We’ve been playing around with the ddp-server
package the last week and have made some changes to the way mergeBox works in some cases.
TL; DR - what are the performance costs of making the mergebox optionally “deep merge” as described below, and are there any edge cases:
A little background
In many of our collections we have a schema similar in structure to this:
{
...
location: {
state: String,
zip: String,
city: String
...
},
...
}
In our site we allow users to choose which columns appear in a table, and allow them to export data from those tables (and choose different fields). In the case that the user has location.state
in their table, and location.zip
(or any other location property) in their export, the new property does not get sent to the client, as merge box believes that the client has the entire location object. There are many other more common scenarios where this occurs.
Until now, we’ve handled this by simply changing the subscription of these nested fields to use the top level accessor - and accepting the small overhead that comes with sending the entire object when it is not required.
We recently introduced the concept of “flex data” to our application, which allows different clients to specify arbitrary fields they want to track - to ensure no namespace collisions, we put all this data under the flex
namespace, e.g., flex.myCustomField
, flex.anotherCustomField
, etc. (We could probably have made this flex_myCustomField
, but we didn’t and aren’t keen on a migration at this point). These flex
objects can be extremely large in some cases (e.g., where the entity came from a CSV import with 100 columns of data associated with it).
Our implementation
In a publication that you want to enable deep merge for, you say this.deepMerge = true
- you can of course have a condition, that checks whether the publication will send data to the client that might need a deep merge.
The main change to ddp-server
is in the changeField
function, which I’ve provided below:
changeField: function (subscriptionHandle, key, value,
changeCollector, isAdd, deepMerge) {
var self = this;
// Publish API ignores _id if present in fields
if (key === "_id")
return;
// Don't share state with the data passed in by the user.

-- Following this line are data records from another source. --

Rh 6.738 3.89 6
Rh -2.695 6.224 6
Rh 0 6.224 6
Rh 2.695 6.224 6
Rh 5.39 6.224 6
Rh -4.043 8.558 6
Rh -1.348 8.558 6
Rh 1.348 8.558 6
Rh 4.043 8.558 6
Rh 1.347 0.778 8.2
Rh 4.043 0.778 8.2
Rh 6.738 0.778 8.2
Rh 9.433 0.778 8.2
Rh 0 3.112 8.2
Rh 2.695 3.112 8.2
Rh 5.39 3.112 8.2
Rh 8.085 3.112 8.2
Rh -1.347 5.446 8.2
Rh 1.347 5.446 8.2
Rh 4.043 5.446 8.2
Rh 6.738 5.446 8.2
Rh -2.695 7.78 8.2
Rh 0 7.78 8.2
Rh 2.695 7.78 8.2
Rh 5.39 7.78 8.2
Rh 1.343 2.349 10.366
Rh 4.035 2.338 10.361
Rh 6.734 2.349 10.367
Rh 9.425 2.338 10.361
Rh 0.014 4.66 10.369
Rh 2.68 4.664 10.366
Rh 5.404 4.66 10.369
Rh 8.07 4.664 10.367
Rh -1.352 7.017 10.367
Rh 1.34 7.006 10.361
Rh 4.039 7.017 10.366
Rh 6.73 7.006 10.361
Rh -2.681 9.328 10.369
Rh -0.015 9.332 10.367
Rh 2.709 9.328 10.369
Rh 5.375 9.332 10.366
Rh 1.336 3.897 12.511
Rh 6.726 3.897 12.511
Rh -1.359 8.565 12.511
Rh 4.031 8.565 12.511
Rh 0.013 1.549 12.626
Rh 2.658 1.547 12.625
Rh 5.403 1.549 12.626
Rh 8.048 1.547 12.625
Rh -1.358 3.927 12.625
Rh 4.032 3.927 12.625
Rh -2.682 6.217 12.626
Rh -0.037 6.215 12.625
Rh 2.708 6.216 12.626
Rh 5.353 6.215 12.625
Rh -4.053 8.595 12.624
Rh 1.337 8.595 12.625
C 4.029 2.342 13.825
C 9.42 2.341 13.825
C 1.335 7.01 13.825
C 6.725 7.01 13.825
C 4.021 2.347 15.318
C 9.412 2.346 15.318
C 1.33 7.015 15.318
C 6.717 7.016 15.318
H 4.025 1.315 15.707
H 9.412 1.313 15.707
H -0.476 2.865 15.707
H 3.121 2.86 15.698
H 4.911 2.87 15.707
H 8.514 2.862 15.698
H 1.312 5.983 15.708
H 6.718 5.984 15.708
H -3.171 7.536 15.707
H 0.442 7.547 15.699
H 2.232 7.518 15.706
H 5.819 7.532 15.698

Relaxed structures from a DFT study of a free-standing 4.05 nm thick (110) film of NiAl (Pm-3m); 20 atomic layers

They can include metastable forms, forms that only their symmetry keeps from distorting, and reference structures, such as a clean host or a free molecule. Many lattices were held, and may come from another functional.

A film (20 Al and 20 Ni atoms), relaxed in PBEsol:
40
Lattice="2.8616 0 0 0 4.0469 0 0 0 53.4" pbc="T T F"
Al 1.431 0 7.388
Ni 0 2.023 7.576
Ni 0 0 9.513
Al 1.431 2.023 9.491
Al 1.431 0 11.527
Ni 0 2.023 11.505
Ni 0 0 13.548
Al 1.431 2.023 13.542
Al 1.431 0 15.57
Ni 0 2.023 15.571
Ni 0 0 17.592
Al 1.431 2.023 17.595
Al 1.431 0 19.617
Ni 0 2.023 19.62
Ni 0 0 21.641
Al 1.431 2.023 21.641
Al 1.431 0 23.665
Ni 0 2.023 23.664
Ni 0 0 25.687
Al 1.431 2.023 25.688
Al 1.431 0 27.712
Ni 0 2.023 27.713
Ni 0 0 29.736
Al 1.431 2.023 29.735
Al 1.431 0 31.759
Ni 0 2.023 31.759
Ni 0 0 33.78
Al 1.431 2.023 33.783
Al 1.431 0 35.805
Ni 0 2.023 35.808
Ni 0 0 37.829
Al 1.431 2.023 37.83
Al 1.431 0 39.858
Ni 0 2.023 39.852
Ni 0 0 41.895
Al 1.431 2.023 41.873
Al 1.431 0 43.909
Ni 0 2.023 43.887
Ni 0 0 45.824
Al 1.431 2.023 46.012

A film (20 Al and 20 Ni atoms), relaxed in r2SCAN:
40
Lattice="2.8616 0 0 0 4.0469 0 0 0 53.4" pbc="T T F"
Al 1.431 0 7.397
Ni 0 2.023 7.569
Ni 0 0 9.513
Al 1.431 2.023 9.486
Al 1.431 0 11.523
Ni 0 2.023 11.507
Ni 0 0 13.543
Al 1.431 2.023 13.544
Al 1.431 0 15.568
Ni 0 2.023 15.575
Ni 0 0 17.591
Al 1.431 2.023 17.594
Al 1.431 0 19.617
Ni 0 2.023 19.615
Ni 0 0 21.643
Al 1.431 2.023 21.641
Al 1.431 0 23.665
Ni 0 2.023 23.664
Ni 0 0 25.688
Al 1.431 2.023 25.688
Al 1.431 0 27.712
Ni 0 2.023 27.712
Ni 0 0 29.736
Al 1.431 2.023 29.735
Al 1.431 0 31.759
Ni 0 2.023 31.757
Ni 0 0 33.785
Al 1.431 2.023 33.783
Al 1.431 0 35.806
Ni 0 2.023 35.809
Ni 0 0 37.825
Al 1.431 2.023 37.832
Al 1.431 0 39.856
Ni 0 2.023 39.857
Ni 0 0 41.893
Al 1.431 2.023 41.877
Al 1.431 0 43.914
Ni 0 2.023 43.887
Ni 0 0 45.831
Al 1.431 2.023 46.003

O -3.318 2.184 -10.864
O -0.67 -7.213 -10.827
O 1.954 -2.874 -10.82
Hf 0.179 -8.957 -10.159
Hf -5.043 -8.948 -10.158
Hf 2.832 -6.232 -10.151
Hf -5.066 -3.876 -10.158
Hf 0.202 -3.876 -10.154
Hf -2.409 -1.177 -10.173
Hf -5.058 1.172 -10.156
Hf -2.426 -6.225 -10.142
Mg -2.353 -11.23 -10.029
O -3.842 -10.288 -8.903
O -1.165 -9.881 -8.854
O -3.814 -5.227 -8.89
O 1.451 -5.242 -8.882
O -6.446 -4.861 -8.897
O -1.181 -4.85 -8.879
O 4.082 -4.847 -8.89
O -3.805 -0.193 -8.898
O -6.438 0.189 -8.879
O -1.177 0.192 -8.897
O -4.543 -7.923 -8.339
O 0.72 -7.931 -8.32
O -7.189 -7.211 -8.337
O -1.927 -7.206 -8.318
O 3.348 -7.22 -8.333
O -4.556 -2.879 -8.337
O 0.7 -2.887 -8.321
O -7.178 -2.163 -8.333
O -1.925 -2.161 -8.341
O -4.54 2.164 -8.323
O -1.903 -12.279 -8.219
Zr -2.765 -8.962 -7.657
Zr -2.751 1.18 -7.664
Zr -0.162 -11.283 -7.619
Zr 2.493 -8.922 -7.616
Zr -5.391 -6.236 -7.624
Zr -0.14 -6.243 -7.613
Zr -8.037 -3.871 -7.632
Zr -2.766 -3.865 -7.613
Zr 2.494 -3.871 -7.612
Zr -5.398 -1.182 -7.6
Zr -0.136 -1.184 -7.616
O -9.282 -5.241 -6.351
O -4.01 -10.297 -6.336
O 1.241 -10.29 -6.33
O -1.389 -9.902 -6.318
O -4.024 -5.238 -6.336
O 1.227 -5.237 -6.33
O -6.649 -4.851 -6.348
O -1.402 -4.858 -6.325
O -4.027 -0.147 -6.332
O -1.431 0.189 -6.337
O -3.329 -7.915 -5.785
O 1.958 -7.912 -5.779
O -5.965 -7.243 -5.81
O -0.687 -7.232 -5.765
O -8.592 -2.868 -5.801
O 1.921 -2.86 -5.78
O -3.347 -2.849 -5.795
O -5.961 -2.184 -5.772
O -0.708 -2.187 -5.786
O -3.357 2.299 -5.802
O -0.683 -12.276 -5.738
Hf 0.199 -13.976 -5.075
Hf -2.434 -11.276 -5.074
Hf -5.058 -8.915 -5.084
Hf 0.189 -8.936 -5.077
Hf -7.702 -6.217 -5.101
Hf -2.45 -6.234 -5.074
Hf -5.079 -3.889 -5.072
Hf 0.18 -3.877 -5.077
Hf -2.45 -1.177 -5.071
O -3.829 -10.295 -3.812
O -1.191 -9.91 -3.802
O -9.091 -5.252 -3.838
O -3.826 -5.233 -3.813
O -6.468 -4.88 -3.827
O -1.192 -4.864 -3.803
O -3.828 -0.192 -3.814
O -1.196 0.185 -3.814
O -4.564 -7.93 -3.265
O -7.198 -7.235 -3.308
O -4.568 -2.888 -3.255
O 0.694 -2.891 -3.254
O -1.935 -2.174 -3.259
O -1.949 -12.259 -3.236
O -1.935 -7.215 -3.249
Zr -2.793 -8.917 -2.537
Zr -5.463 -6.237 -2.492
Zr -0.149 -6.235 -2.537
Zr -2.787 -3.877 -2.53
Zr -0.15 -1.18 -2.54
O -4.059 -10.282 -1.26
O -1.416 -9.909 -1.254
O -4.019 -5.264 -1.252
O -1.396 -4.857 -1.249
O -3.354 -7.91 -0.7
O -6.033 -7.292 -0.747
O -3.353 -2.866 -0.711
O -0.712 -2.19 -0.699
Hf -2.46 -11.278 -0.006
Hf -5.112 -8.908 -0.001
Hf -2.458 -6.222 0.004
O -3.844 -10.303 1.262
O -3.842 -5.24 1.264
O -4.574 -7.933 1.807

A (151) slab (32 Br, 16 Rb and 8 Sn atoms), relaxed in r2SCAN+rVV10 with the first 14 atoms held:
56
Lattice="10.987 0 0 0.8989 12.2653 0 0 0 35.0362" pbc="T T F"
Br 10.967 11.916 15.593
Rb 6.862 0.722 15.83
Sn 1.818 6.854 15.83
Br 3.656 1.793 16.066
Br 10.037 7.875 16.5
Rb 0.449 2.435 16.955
Br 2.748 9.261 17.41
Br 8.23 3.078 17.844
Rb 5.024 4.149 18.081
Sn 10.967 10.282 18.081
Br 1.818 5.22 18.318
Br 8.199 11.303 18.752
Rb 9.599 5.863 19.207
Br 10.998 0.423 19.662
Rb 8.895 0.492 8.169
Br 5.85 1.526 8.609
Br 10.446 3.206 9.118
Rb 2.66 2.181 9.209
Br 4.725 10.54 10.176
Rb 7.265 4.084 10.341
Br 8.752 10.872 10.594
Br 3.872 4.884 10.924
Rb 0.513 5.692 11.298
Sn 6.466 12.215 11.313
Br 8.411 6.844 11.65
Rb 5.245 7.757 12.313
Br 2.595 1.367 12.369
Br 1.891 8.306 13.235
Br 6.433 2.862 13.354
Rb 9.625 9.333 13.463
Sn 3.753 3.563 13.655
Br 6.468 10.628 13.793
Br 0.717 4.567 14.437
Rb 3.221 11.158 14.59
Br 4.617 6.194 15.418
Br 6.374 6.556 20.08
Sn 8.179 1.372 20.178
Rb 3.167 7.6 20.234
Br 10.932 8.606 20.67
Br 5.419 2.175 20.831
Rb 7.739 9.317 21.454
Br 8.846 4.075 22.021
Sn 6.181 4.727 22.476
Rb 1.201 10.989 22.573
Br 4.522 9.792 22.728
Br 9.013 12.114 22.976
Br 3.239 6.196 23.395
Rb 4.845 0.636 23.779
Br 7.118 7.103 23.99
Rb 9.31 2.407 24.823
Sn 4.602 7.997 24.792
Br 1.493 0.976 24.927
Br 6.192 3.407 25.018
Br 1.701 9.441 25.621
Br 5.158 11.053 26.624
Sn 2.603 11.515 26.999

A (331) slab (20 Br, 10 Rb and 5 Sn atoms), relaxed in r2SCAN+rVV10 with the first 13 atoms held:
35
Lattice="8.3951 0 0 2.4081 15.6973 0 0 0 26.8799" pbc="T T F"
Rb 1.204 5.919 11.648
Br 3.014 3.079 12.023
Br 4.192 10.611 12.554
Rb 4.198 0 12.799
Sn 5.402 7.849 12.799
Br 6.612 5.086 13.044
Br 7.789 12.618 13.575
Rb 9.599 9.778 13.95
Br 3.014 6.938 14.326
Br 4.192 14.47 14.857
Rb 4.198 3.859 15.101
Sn 5.402 11.708 15.101
Br 6.612 8.945 15.346
Br 4.071 3.06 8.1
Br 8.517 13.003 8.069
Sn 7.584 15.525 8.059
Rb 6.64 7.603 8.198
Br 7.846 4.739 8.925
Rb 1.177 1.964 9.419
Br 5.42 14.844 9.529
Br 4.228 6.443 10.118
Br 6.55 0.531 10.256
Sn 5.353 3.865 10.451
Rb 6.639 11.859 10.619
Br 7.803 8.752 11.072
Br 5.508 0.841 15.679
Br 1.545 2.215 16.199
Rb 9.492 13.637 16.384
Br 2.992 10.836 16.522
Sn 5.142 15.668 17.193
Rb 4.25 7.907 17.534
Br 6.489 12.561 17.505
Br 5.165 4.867 18.09
Rb 7.242 2.361 18.164
Br 2.926 15.137 18.722

Relaxed point defects in TiGeO4 (Cmmm)

Each is one defect in a periodic cell, named by the atoms that it adds and removes. Nearby atoms may have rearranged, and its site needn't be the most stable one. Unless it was free, the lattice is the bulk crystal's, which may come from another functional.

Mn in place of one Ti atom (Ge13MnO52Ti12, charge +3, atomic moments summing to 2.1 μB), loosely relaxed in r2SCAN:
78
Lattice="-6.3837 6.4195 2.8941 3.1919 3.2098 8.6823 3.1919 9.6293 0" pbc="T T T"
O -1.901 3.186 1.436
O -1.282 6.426 1.44
O 1.289 6.413 1.432
Ge 0.017 9.628 1.44
O 1.935 9.638 1.404
Ge 0.004 3.193 1.459
O 0.015 1.983 2.901
O -0.005 4.432 2.893
O -3.167 5.193 2.89
Mn -6.38 6.418 2.893
Ti 0 6.413 2.896
O 3.181 7.645 2.896
O -3.193 7.652 2.891
O 0.03 8.403 2.886
Ti -3.176 9.627 2.89
Ti 3.2 9.629 2.864
O 0.009 10.856 2.888
O -3.174 11.649 2.892
Ti 0.015 12.84 2.893
O -3.206 14.127 2.893
Ge 0.01 3.209 4.35
O -5.117 6.406 4.305
Ge -3.206 6.42 4.328
O -1.282 6.432 4.339
O 1.283 6.408 4.339
O -4.474 9.636 4.334
O -1.901 9.625 4.341
Ge 0.012 9.628 4.335
O 1.918 9.642 4.332
O 1.29 12.829 4.345
Ge -3.191 12.853 4.349
O -1.284 12.856 4.332
O 1.916 3.222 4.353
O 0.003 4.435 5.799
Ti -0.002 6.419 5.785
O -3.214 7.646 5.775
O 3.185 7.644 5.791
O 0.015 8.402 5.788
Ti -3.19 9.629 5.796
Ti 3.197 9.628 5.778
O -0.009 10.855 5.786
O -3.179 11.613 5.782
O 3.22 11.611 5.799
Ti 0.008 12.838 5.788
O 0.003 14.822 5.776
O -1.284 6.428 7.229
O 1.289 6.401 7.241
Ge 3.197 6.404 7.224
O -1.911 9.615 7.242
Ge -0.006 9.629 7.239
O 1.907 9.632 7.233
O 4.48 9.622 7.239
Ge -3.189 12.838 7.234
O -1.277 12.85 7.235
O 1.288 12.825 7.235
Ge 3.213 12.837 7.246
O -1.91 16.035 7.221
Ge -0.004 16.048 7.225
O 1.932 3.219 7.269
O 3.212 5.129 8.68
Ti -0.009 6.417 8.681
O 3.18 7.608 8.682
O -0.002 8.4 8.686
Ti -3.194 9.628 8.71
Ti 3.183 9.63 8.684
O -0.024 10.854 8.687
O -3.175 11.613 8.677
O 3.2 11.604 8.683
Ti 0.007 12.844 8.678
O 3.173 14.064 8.684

value = EJSON.clone(value);
if (!_.has(self.dataByKey, key)) {
const precedenceListItem = {subscriptionHandle: subscriptionHandle,
value: value};
if (deepMerge) {
precedenceListItem.deepMerge = true;
}
self.dataByKey[key] = [precedenceListItem];
changeCollector[key] = value;
return;
}
else if (deepMerge && !EJSON.equals(value, self.dataByKey[key][0].value)) {
const mergedValue = _.deepExtend(self.dataByKey[key][0].value, value);
const precedenceList = self.dataByKey[key];
for (let i = 0; i < precedenceList.length; i++) {
precedenceList[i].value = mergedValue;
}
precedenceList.push({subscriptionHandle: subscriptionHandle,
value: mergedValue, deepMerge: true});
changeCollector[key] = mergedValue;
return;
}
var precedenceList = self.dataByKey[key];
var elt;
if (!isAdd) {
elt = _.find(precedenceList, function (precedence) {
return precedence.subscriptionHandle === subscriptionHandle;
});
}
if (elt) {
if ((elt === precedenceList[0] || elt.deepMerge) && !EJSON.equals(value, elt.value)) {
// this subscription is changing the value of this field OR it's a deep merged field
changeCollector[key] = value;
}
elt.value = value;
} else if (!deepMerge) {
// this subscription is newly caring about this field
precedenceList.push({subscriptionHandle: subscriptionHandle, value: value});
}
}
the main change is the else if (deepMerge ...
From a functional perspective it seems to work, however we’re wondering if there are any possible problems with this approach that we’ve missed, or even if others have solved this problem differently (beyond a schema redesign).
One improvement we’re already considering is to allow not just true/false - but a list of keys for which a deep merge should be used.